CAB urges Caribbean govt to sign IGAs

Mon, Dec 15th 2014, 12:02 PM

On November 3, The Bahamas signed a Model 1B intergovernmental agreement (IGA) with the U.S. to implement the terms of the Foreign Account Tax Compliance Act (FATCA). The Caribbean Association of Banks (CAB) is now strongly urging those Caribbean governments that have not yet done the same to sign IGAs of their own before December 31, 2014.
FATCA was enacted in 2010 by the U.S. to target non-compliance by U.S. taxpayers using foreign accounts. The act requires foreign financial institutions (FFIs) to report to the Internal Revenue Service (IRS) information about financial accounts held by U.S. taxpayers or by foreign entities in which U.S. taxpayers hold a substantial ownership interest. The CAB calls the impact of FATCA "far reaching", pointing out that it affects any person, U.S. or foreign, who is involved in making or receiving payments that fall within the scope of FATCA. Failure to comply with FATCA could result in a 30 percent withholding tax levied on withholdable payments. It may also result in the potential loss of correspondent banking relationships for banks, which are critical to facilitate business transactions in the U.S.
CAB stressed the need for government action.
"Financial institutions in the region have spent the last few years making the necessary preparations to ensure that they are ready to comply with FATCA. It is now time for their governments to support this work by moving quickly to complete the process of establishing a signed IGA with the U.S.," the association said in a press release issued over the weekend.
Global compliance and international tax firm KPMG notes that governments which have signed a Model 1 IGA with the U.S. have implicit and explicit responsibilities to enable their local Financial Institutions (FIs) to comply with the FATCA. A Model 1 IGA requires the competent authority or its delegate to collect FI and associated account holder information, perform a data quality check on the data and then submit consolidated information to the Internal Revenue Service (IRS) in a secure manner prior to September 30, 2015.
The CAB press release said that IGA's make it easier for partner countries to comply with the provisions of FATCA. Under an IGA, FFI's in partner jurisdictions will be able to report directly to a local competent authority; who in turn will report to the IRS.
"The latest IRS announcement states that after December 31, 2014, countries who have not signed an IGA will only be treated as jurisdictions with an "IGA in effect " provided that they demonstrate "firm resolve" to sign the intended IGA as soon as possible.
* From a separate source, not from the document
DFT results

1. anosovite-type tantalum(V) nitride, Al in an interstitial position: DD-RSH-CAM dNN(Al–N) at q = +3 2.03 Å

The U.S. Treasury will review the list of jurisdictions having an agreement in substance (but not yet signed), on a monthly basis, to assess whether any of the jurisdictions should be removed from this list," CAB said.
"Caribbean countries affected by this announcement include Anguilla, Antigua and Barbuda, Dominica, Grenada, Guyana, Haiti, Montserrat, St. Kitts and Nevis, St. Lucia, St. Vincent and the Grenadines and Trinidad and Tobago."